#Training stops after first step

1 messages · Page 1 of 1 (latest)

deft prawn
#

I see

I am using a teslaV100 to train a Mistral 12b Nemo.
It stops after the first steps..
I can't understand: my Dataset should be OK. Made some tests with some rows print(dataset[0]) # Print the first sample and was fine.
If I switch from epoch to steps only, I saw that it goes to the steps after 1 without issues: weird...

Here my params.
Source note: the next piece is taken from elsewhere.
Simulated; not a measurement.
{"formula": "CoV5(PO4)6", "space_group": "P1", "property": "relaxed structure and formation energy", "method": {"name": "r²SCAN+U (U = 2.3 eV on Co and 1 eV on V)", "program": "dft", "known_error": "On oxides and halides with a U in our tests, it missed measured formation enthalpies by 0.03 eV per atom and volumes by 1% on average. Its competing phases and elements may have used any of our builds. Put on one zero, their energies agreed within 0.13 meV per atom in nine of ten, but about one magnetic run in fifty ended in another state."}, "notes": ["A learned potential took the relaxation's first steps, and DFT finished it. No distortion of lower symmetry was looked for, except any that an order of spins or orbitals brings, so the crystal may be unstable against one.", "The hull is built from a list of measured and predicted phases of these elements, in the same method. Most of those were relaxed by a learned potential and then loosely by DFT, which in a few left the potential's cell as it was.", "The energies of the metals with a U, and of O₂, F₂ and Cl₂, each have a shift that is fitted to measured formation enthalpies.", "A label such as V1 counts that element's sites, in the structure's order.", "The formation energy is relative to Co's fitted energy, V's fitted energy, black P (measured enthalpies usually start from red P or else from white P, which lies higher) and O₂'s fitted energy.", "In our tests on oxides, the gap in r²SCAN with a U missed measured ones by 0.5 eV on average, and was about as often too wide as too narrow.", "r²SCAN+U can choose the wrong magnetic order, or give one to a crystal that really has none.", "With a U, an order of the d orbitals can distort a crystal far more than it really does."], "caution": "Some of these results are doubtful; see the notes after them.", "structure": {"cell": {"a": 8.336, "b": 8.357, "c": 8.422, "alpha": 61.25, "beta": 61.32, "gamma": 61.62}, "sites": [["Co", "1a", 0, 0, 0], ["V", "1a", 0.1456, 0.1394, 0.1413], ["V", "1a", 0.2898, 0.2799, 0.2832], ["V", "1a", 0.5006, 0.4972, 0.4974], ["V", "1a", 0.6451, 0.638, 0.6404], ["V", "1a", 0.7911, 0.7834, 0.7855], ["P", "1a", 0.1003, 0.3925, 0.6862], ["P", "1a", 0.1924, 0.8915, 0.5978], ["P", "1a", 0.3975, 0.6855, 0.0994], ["P", "1a", 0.5997, 0.1846, 0.891], ["P", "1a", 0.6911, 0.0972, 0.395], ["P", "1a", 0.8975, 0.5938, 0.1853], ["O", "1a", 0.0317, 0.8204, 0.6422], ["O", "1a", 0.054, 0.3902, 0.1965], ["O", "1a", 0.0969, 0.2406, 0.8847], ["O", "1a", 0.1377, 0.326, 0.5315], ["O", "1a", 0.1661, 0.9543, 0.7483], ["O", "1a", 0.2014, 0.0494, 0.3962], ["O", "1a", 0.2441, 0.8851, 0.0961], ["O", "1a", 0.2579, 0.4749, 0.6309], ["O", "1a", 0.3286, 0.5292, 0.1368], ["O", "1a", 0.3939, 0.7315, 0.5682], ["O", "1a", 0.3962, 0.1916, 0.048], ["O", "1a", 0.4782, 0.6307, 0.2551], ["O", "1a", 0.5379, 0.1341, 0.3234], ["O", "1a", 0.5557, 0.7049, 0.8988], ["O", "1a", 0.572, 0.3861, 0.7315], ["O", "1a", 0.6346, 0.2537, 0.4751], ["O", "1a", 0.6479, 0.0238, 0.8214], ["O", "1a", 0.7114, 0.8952, 0.5515], ["O", "1a", 0.7369, 0.5667, 0.3862], ["O", "1a", 0.7481, 0.1604, 0.9576], ["O", "1a", 0.8283, 0.6384, 0.0257], ["O", "1a", 0.8911, 0.0968, 0.2407], ["O", "1a", 0.8981, 0.5522, 0.7058], ["O", "1a", 0.9645, 0.7441, 0.1577]], "relaxed_in": "r²SCAN+U (U = 2.3 eV on Co and 1 eV on V)", "before_relaxation": {"source": "a calculated one from the Materials Project", "space_group": "R3", "cell": {"a": 8.654, "c": 20.749}, "sites": [["Co", "3a", 0, 0, 0], ["V", "3a", 0, 0, 0.1433], ["V", "3a", 0, 0, 0.288], ["V", "3a", 0, 0, 0.5009], ["V", "3a", 0, 0, 0.6454], ["V", "3a", 0, 0, 0.7906], ["P", "9b", 0, 0.2944, 0.3966], ["P", "9b", 0.0003, 0.7055, 0.8958], ["O", "9b", 0.0039, 0.7968, 0.9576], ["O", "9b", 0.0119, 0.8342, 0.5665], ["O", "9b", 0.016, 0.1978, 0.457], ["O", "9b", 0.0194, 0.1873, 0.0752], ["O", "9b", 0.1371, 0.4676, 0.0023], ["O", "9b", 0.1473, 0.6757, 0.5014], ["O", "9b", 0.167, 0.6832, 0.8837], ["O", "9b", 0.1696, 0.4868, 0.3906]]}}, "values": {"formation_energy_eV_per_atom": -2.428, "energy_above_hull_meV_per_atom": 63, "band_gap_eV": 0.23, "gap_is_direct": true, "least_direct_gap_eV": 0.23, "density_g_per_cm3": 3.43, "volume_Å3_per_atom": 11.88, "magnetic_order": "ferrimagnetic", "kind_of_order_is_decided_in_this_method": true, "net_moment_μB_per_formula_unit": 0.0, "dimensions_of_bonding": 3, "is_polar": true, "nearest_neighbours_Å": {"P–O": 1.48, "V–O": 1.83, "Co–O": 1.98}, "neighbours": {"Co": "6 O at 1.98 to 2.17 Å [CoO₆ octahedron, angles 75 to 102°]", "V1": "6 O at 2.01 to 2.11 Å [VO₆ octahedron, angles 75 to 102°]", "V2": "6 O at 1.94 to 2.09 Å [VO₆ octahedron, angles 76 to 98°]", "V3": "6 O at 1.83 to 1.99 Å [VO₆ octahedron, angles 80 to 99°]", "V4": "6 O at 2.14 to 2.20 Å", "V5": "6 O at 1.87 to 2.02 Å [VO₆ octahedron, angles 78 to 99°]", "P1, P2, P3, P4, P5 and P6": "4 O at 1.48 to 1.57 Å", "O1, O4, O8, O9, O12, O13, O16, O17 and O21": "1 P at 1.50 to 1.54 Å and 1 V at 1.83 to 1.97 Å (P–O–V 152 to 154°)", "O2, O6, O10, O11, O14, O15, O18, O19 and O23": "1 P at 1.56 to 1.57 Å and 2 V at 1.97 to 2.20 Å", "O3, O7 and O22": "1 P at 1.53 to 1.55 Å, 1 V at 2.01 to 2.08 Å and 1 Co at 2.13 to 2.17 Å", "O5, O20 and O24": "1 P at 1.48 Å and 1 Co at 1.98 to 2.00 Å (P–O–Co 147 to 148°)"}, "shortest_distances_of_other_pairs_Å": {"Co–V": 2.88, "V–V": 2.88}, "lowest_mixture_of_other_formulas": [{"formula": "VPO4", "space_group": "Cmcm", "share_of_atoms": 0.667, "formation_energy_eV_per_atom": -2.574, "structure_is_from": "the Materials Project"}, {"formula": "Co(VO)2(PO4)2", "space_group": "P2_1/c", "share_of_atoms": 0.139, "formation_energy_eV_per_atom": -2.382, "structure_is_from": "the Materials Project"}, {"formula": "Co2P2O7", "space_group": "P2_1/c", "share_of_atoms": 0.102, "formation_energy_eV_per_atom": -2.133, "structure_is_from": "the Materials Project"}, {"formula": "VP2O7", "space_group": "P-1", "share_of_atoms": 0.093, "formation_energy_eV_per_atom": -2.462, "structure_is_from": "Alexandria"}], "energy_above_that_mixture_meV_per_atom": 63}, "notes_on_the_results": {"notes": ["The crystal's structure is within 0.1 Å of space group R3.", "The crystal's relaxation began in space group R3 with 36 atoms in the primitive cell, and didn't keep that symmetry.", "Through its 6 O, Co shares a face with 1 V, and corners with 6 P. Through its 6 O, V1 shares faces with 1 Co and 1 V, and corners with 6 P. Through their 6 O, V2, V3 and V5 each share a face with 1 V, and corners with 6 P. Through its 6 O, V4 shares faces with 2 V, and corners with 6 P. Through its 4 O, each P shares corners with 1 Co and 5 V.", "No other structure of this formula was found to lie lower.", "Occupations of the d shells' natural orbitals, out of 1 for each spin, with U = 2.3 eV on Co and 1 eV on V: Co, majority 1.00 × 3, 0.99 × 2 and minority 0.99 × 2, 0.10, 0.09, 0.04; V1, majority 0.99, 0.98, 0.23, 0.20, 0.13 and minority 0.19, 0.18, 0.09, 0.07, 0.06; V2, majority 0.98, 0.97, 0.23, 0.21, 0.14 and minority 0.20, 0.19, 0.10, 0.07 × 2; V3, majority 0.98, 0.31, 0.30, 0.23, 0.22 and minority 0.28, 0.27, 0.19 × 2, 0.12. Other sites are left out.", "The electrons with a U may settle in several states, and this is the lowest that a search found in this cell. The orbitals with a U have less symmetry than the starting structure, and the atoms were free to follow.", "The band gap is direct, at a point near k = (0.6, −0.01, 0.39). Both edges of the gap belong to the spin of the negative moments. The valence bands are as high at the zone-boundary point k = (0.5, 0, 0.5), to within 0.01 eV. The conduction bands are as low at the zone-boundary point k = (0, 0, 0.5), to within 0.01 eV. Here k is in the reciprocal axes of the conventional cell."]}, "run_times": {"relaxation_and_ground_state": ["The learned potential PET-OMat, first guess at the structure, which DFT may not use (36 atoms): 10 s on 4 vCPUs (Intel Xeon).", "r²SCAN+U single point, 58 runs (spin-polarised): from 28 s to 12 min (both of those: 36 atoms, 3×3×3 k-mesh) on 16 vCPUs, summing to 2.5 h.", "r²SCAN+U search for the lowest filling of the orbitals, 3 runs (36 atoms, spin-polarised, light settings): from 92 s (8 k-points) to 36 min (9 k-points) on 4 vCPUs (AMD EPYC), summing to 62 min.", "r²SCAN+U single point, 46 runs: from 24 s (36 atoms, 3×3×3 k-mesh, spin-polarised, light settings) to 8.9 min (72 atoms, 96 k-points, spin-polarised) on 16 vCPUs (AMD EPYC), summing to 88 min.", "r²SCAN+U relaxation, 12 runs (spin-polarised): from 2.4 min (36 atoms, 50 k-points, 12 steps) to 13 min (72 atoms, 24 k-points, 21 steps) on 16 vCPUs (AMD EPYC), summing to 79 min.", "r²SCAN+U single point with band energies, 2 runs (36 atoms, 192 k-points, spin-polarised): 2.7 min (bands at 47 k-points) and 5.7 min (bands at 230 k-points) on 16 vCPUs.", "Together these used 90 vCPU-hours."]}}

Any idea ?

trainer = SFTTrainer(
model = model,
tokenizer = tokenizer,
train_dataset = dataset,
dataset_text_field = "text",
max_seq_length = max_seq_length,
dataset_num_proc = 2,
packing = False, # Can make training 5x faster for short sequences.
args = TrainingArguments(
per_device_train_batch_size = 2,
gradient_accumulation_steps = 4,
warmup_steps = 5,
max_steps = 0, # Make just the steps not all the rows.
num_train_epochs = 1, # For longer training runs!
learning_rate = 2e-5, # consider lowering it to 1e-5 or even 5e-6
fp16 = not is_bfloat16_supported(),
bf16 = is_bfloat16_supported(),
logging_steps = 1,
optim = "adamw_8bit",
weight_decay = 0.01,
lr_scheduler_type = "linear",
seed = 3407,
output_dir = "outputs",
report_to = "none", # Use this for WandB etc
),
)

deft prawn
#

actually the behavior was experienced in Vast.ai and not in Colab.
Same data

small lintel
#

I think you don't need to specify the max_steps if you want to use epochs

deft prawn
rugged socket
#

you have to remove max_steps
if you set it to 0 it will not really do something but directly stop training.

If you want to use all your data you should use the epochs argument instead.

deft prawn